**Work order**: Starting with the line containing "2.179 | 2.227 |" and going on through the line containing "r2SCAN+rVV10 and r2SCAN", return the lines of the data below exactly, and only those.

**Data for the task**:
Calculated properties

Crystal  Space group  System  expt.  Method  Remark  γ_surf [J m⁻²]
C11b WSi₂ (001) surface  -  15.6 Å film  -  AM05  doubtful: it includes the strain energy of another functional's geometry  2.8
Nb2CTe  Imm2  (100) surface, 4.8 Å film  -  GGA-PBE  -  1.0
wurtzite GaP (101̄0) surface  -  6.7 Å film  GaP (F-43m): surface energy = 1.5 J/m² (single crystal, (110) face, indentation bend fracture)  PET-OMat-S (machine-learned potential)  -  0.6
SnSeS (110) surface  Imma, no. 74  10.6 Å film  -  GGA-PBEsol  -  0.3
LiFeP (100) surface  P4/nmm, no. 129  3.7 Å film  -  PET-OMat-S (machine-learned potential)  -  1.4
Ti₂IrNiGe₂ (100) surface  Pmn2₁, no. 31  5.8 Å film  -  PET-OMat-S (machine-learned potential)  -  1.9
β-Si₃N₄ (0001) surface  -  5.9 Å film  Si3N4 (phase not stated): mean surface energy = 1.8 J/m² (clean powder surface)  LDA  -  3.2
PbCdSeTe  R3m  (11-20) surface, 4.3 Å film  -  LDA  doubtful: it includes the strain energy of another functional's geometry  0.3
ordered Hf₀.₅Zr₀.₅N (110) surface  P4/mmm, no. 123  6.8 Å film  -  GGA-PBEsol  -  1.6
L11 NiCu (101̄0) surface  -  3.6 Å film  -  SevenNet-0 (machine-learned potential)  -  1.8
Ni2GeSi  Pmm2  (110) surface, 6.8 Å film  -  PET-OMat-S (machine-learned potential)  -  0.8
ZnSiN₂ (112̄0) surface  R3m, no. 160  7.6 Å film  -  optB88-vdW  doubtful: it includes the strain energy of another functional's geometry  1.5
rocksalt SnTe (001) surface  -  12.6 Å film  -  GGA-PBEsol  -  0.2
BeZn2S2Se  Imm2  (010) surface, 22.2 Å film  -  MACE-MPA-0 (machine-learned potential)  -  0.4
gamma-TiCu  P4/nmm  (001) surface, 5.8 Å film  -  GGA-PBE  doubtful: it includes the strain energy of another functional's geometry  2.7
Ni2AuSn  Cmcm  (001) surface, 4.3 Å film  -  GGA-PBEsol  -  1.2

First-principles data

ZrTiGeO6 (space group P321, trigonal) by PBEsol → bulk modulus 208 GPa
MgGa2Te2Se2 (space group C2) by r²SCAN+rVV10 → bulk modulus 36 GPa
L21 Pd2HfAl by r2SCAN → bulk modulus 169 GPa
TaVC2 (space group R-3m) by r2SCAN → bulk modulus 289 GPa
CdBe3Se4 (space group I-42m, tetragonal) by r²SCAN+rVV10 → bulk modulus 73 GPa
TiSb2 (titanium diantimonide) (space group Pnnm, orthorhombic) by r²SCAN+rVV10 → bulk modulus 90 GPa; vs experiment: TiSb2 (CuAl2-type, I4/mcm): bulk modulus 91 GPa (resonant ultrasound spectroscopy)
Ni16Ge15Te (space group Pm, monoclinic) by r2SCAN → bulk modulus 139 GPa
VO (vanadium monoxide) (space group C2/m, monoclinic) by r²SCAN+U → bulk modulus 172 GPa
Task: estimate the HSE result for Mg substituting for Sc in LaScP (I4/mmm) (1 in 10).
Answer: density of states within about 0.4 eV of the Fermi energy 0.784 states/eV per atom

Q: What does r²SCAN give for a neutral germanium monovacancy in La3Pt3Ge (P-1, #2) (28-atom cell)?
A: The density of states within about 0.4 eV of the Fermi energy is 0.690 states/eV per atom.

Task: estimate the HSE result for a cadmium substitutional on aluminum in Pt2Al (Pnma, #62) (1 in 8).
Answer: density of states within about 0.4 eV of the Fermi energy 0.285 states/eV per atom

Task: estimate the r²SCAN result for ZrFe6P4 (P-6m2, #187).
Answer: density of states within about 0.4 eV of the Fermi energy 0.570 states/eV per atom

Q: What does r²SCAN give for Al substituting for Ga in TiMoGa (I4mm) (1 in 9)?
A: The density of states within about 0.4 eV of the Fermi energy is 0.871 states/eV per atom.

Q: What does vdW-DF3-opt1 give for a bismuth substitutional on tin (site 1 of 2) in CaRu4Sn6 (I-42m, #121) (1 in 18)?
A: The density of states within about 0.4 eV of the Fermi energy is 0.623 states/eV per atom.

Task: estimate the HISS result for a manganese substitutional on titanium in β-Ti3Au (1 in 24) (remark: doubtful: the cells may be in different spin or electronic states, so their differences needn't come from the stated change).
Answer: density of states within about 0.4 eV of the Fermi energy 0.360 states/eV per atom

Task: estimate the mBEEF result for neutral aluminum on the silicon site in Co2Al3Si (Fd-3m, #227) (24-atom cell).
Answer: density of states within about 0.4 eV of the Fermi energy 0.274 states/eV per atom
Computed values

crystal & symmetry & theory & bulk modulus [GPa] \\
\hline
Mg2Pt5Ge & Pbam, no. 55 & r²SCAN & 190 \\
Calculated properties

| crystal | space group | method | minimum first-shell coordination distance d_min of P [Å] | first-shell P bond distance (max.) [Å] |
|---|---|---|---|---|
| Sc6As2PSe3 | C2/m | r²SCAN | 2.647 | 2.715 |
| In4AsPSb2 | Cm | r²SCAN | 2.572 | 2.626 |
| silicon phosphide | C2/m | r²SCAN+D3(BJ) | 2.254 | 2.290 |
| La6As3P | Cm | r²SCAN | 2.920 | 3.049 |
| BaP3 | C2/m | r²SCAN | 2.179 | 2.227 |
| silver diphosphide | P2_1/c | r²SCAN | 2.198 | 2.692 |
| PS | C2/c | HSE06+D3 | 2.094 | 2.340 |
| SrTaP2O8 | C2/m | PBEsol | 1.508 | 1.565 |
| Ag2VPO6 | C2/m | r²SCAN | 1.528 | 1.546 |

Computed values

r2SCAN gives Ag2 Mg2 O6 Te1 in C2/m (600 K) a frequency below which heat is carried in 100 nm grains (50%) of 98 cm-1 and a frequency below which heat is carried in 100 nm grains (90%) of 264 cm-1.
r2SCAN+rVV10 and PBEsol+U gives In2 Mn1 S2 Se2 in C2 (remark: signs depend on the cell's orientation) a piezoelectric stress coefficient (e34) of 0.18 C/m² and a piezoelectric stress coefficient (e36) of 0.08 C/m².
r2SCAN+rVV10 and r2SCAN predicts that Ag3 Nb1 Te4 in P-43m has a largest shear thickness coupling k2 of 2.1 %, a largest clamped film e31f of 0.16 C/m² and a largest harvesting figure of 0.35 GPa.
r2SCAN and HSE06 predicts that marcasite LiO2 in Pnnm has a strongest infrared line of 362 cm-1, a strongest infrared line's intensity of 256 km/mol, a total infrared intensity of 655 km/mol and a highest polar longitudinal frequency of 577 cm-1.
r2SCAN+SOC gives valence-band holes in beta-LiGaO2 a Seebeck coefficient at 300 K (doping 1e+18 per cm³) of 607 μV/K, a Seebeck coefficient at 300 K (doping 1e+19 per cm³) of 410 μV/K, a Seebeck coefficient at 300 K (doping 1e+20 per cm³) of 226 μV/K and a Seebeck coefficient at 300 K (doping 1e+21 per cm³) of 112 μV/K.
r2SCAN+SOC predicts that electron carriers in As1 Au2 Ba4 P1 in P2/m (remark: The undoped crystal's own electrons and holes change the coefficient by 10 μV/K or more up to 10¹⁸ per cm³ at 600 K and up to 10¹⁹ at 900 K, and the second set's often at heavier doping and lower temperature too. Those values hang on the gap, and on giving electrons and holes the same relaxation time. r2SCAN usually makes a gap too narrow. HSE06 gives these bands a gap of 0.93 eV) has a Seebeck coefficient at 300 K (doping 1e+18 per cm³) of -429 μV/K, a Seebeck coefficient at 300 K (doping 1e+19 per cm³) of -244 μV/K, a Seebeck coefficient at 300 K (doping 1e+20 per cm³) of -98 μV/K and a Seebeck coefficient at 300 K (doping 1e+21 per cm³) of -29 μV/K.
r2SCAN+SOC gives valence-band holes in As3 Br1 O6 Pb2 in P21/m a highest power factor over relaxation time (300 K) of 6.6 ×10¹⁰ W/(m K² s), a highest power factor over relaxation time (600 K) of 8.5 ×10¹⁰ W/(m K² s) and a highest power factor over relaxation time (900 K) of 11 ×10¹⁰ W/(m K² s).
r2SCAN+rVV10 predicts that In4 P4 S1 Zn1 in R3m (600 K) has a median free path (heat carriers) of 76 nm, a median speed (heat carriers) of 2.4 km/s and a median lifetime (heat carriers) of 29 ps.
r2SCAN+rVV10 gives As4 Ga4 Hg1 Se1 in R3m (300 K) a lattice thermal conductivity (a) of 5.0 W/(m K), a lattice thermal conductivity (b) of 5.0 W/(m K) and a lattice thermal conductivity (c) of 0.87 W/(m K).
r2SCAN predicts that La2O2Te in I4/mmm has a rms displacement along one axis at 0 K (La) of 0.034 Å, a rms displacement along one axis at 0 K (O) of 0.057 Å and a rms displacement along one axis at 0 K (Te) of 0.041 Å.
r2SCAN+U+rVV10 predicts that Mn(H2PO4)2·2H2O in P21/c has a mean phonon frequency (Mn) of 182 cm-1, a mean phonon frequency (H) of 1642 cm-1, a mean phonon frequency (P) of 632 cm-1 and a mean phonon frequency (O) of 486 cm-1.
PBEsol+SOC gives Au6 Ca2 Ge3 in P-62m a resistivity rise at 300 K of 0.34 % per K, a resistivity at 77 K of 12 μΩ cm, a resistivity of 8nm wire along best of three axes at 300 K of 37 μΩ cm, a current weighted mean free path at 300 K of 5.1 nm, a Drude lifetime at 300 K of 7.3 fs and an electronic thermal conductivity by Wiedemann Franz at 300 K of 13 W/(m K).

**Your response**:
| BaP3 | C2/m | r²SCAN | 2.179 | 2.227 |
| silver diphosphide | P2_1/c | r²SCAN | 2.198 | 2.692 |
| PS | C2/c | HSE06+D3 | 2.094 | 2.340 |
| SrTaP2O8 | C2/m | PBEsol | 1.508 | 1.565 |
| Ag2VPO6 | C2/m | r²SCAN | 1.528 | 1.546 |

Computed values

r2SCAN gives Ag2 Mg2 O6 Te1 in C2/m (600 K) a frequency below which heat is carried in 100 nm grains (50%) of 98 cm-1 and a frequency below which heat is carried in 100 nm grains (90%) of 264 cm-1.
r2SCAN+rVV10 and PBEsol+U gives In2 Mn1 S2 Se2 in C2 (remark: signs depend on the cell's orientation) a piezoelectric stress coefficient (e34) of 0.18 C/m² and a piezoelectric stress coefficient (e36) of 0.08 C/m².
r2SCAN+rVV10 and r2SCAN predicts that Ag3 Nb1 Te4 in P-43m has a largest shear thickness coupling k2 of 2.1 %, a largest clamped film e31f of 0.16 C/m² and a largest harvesting figure of 0.35 GPa.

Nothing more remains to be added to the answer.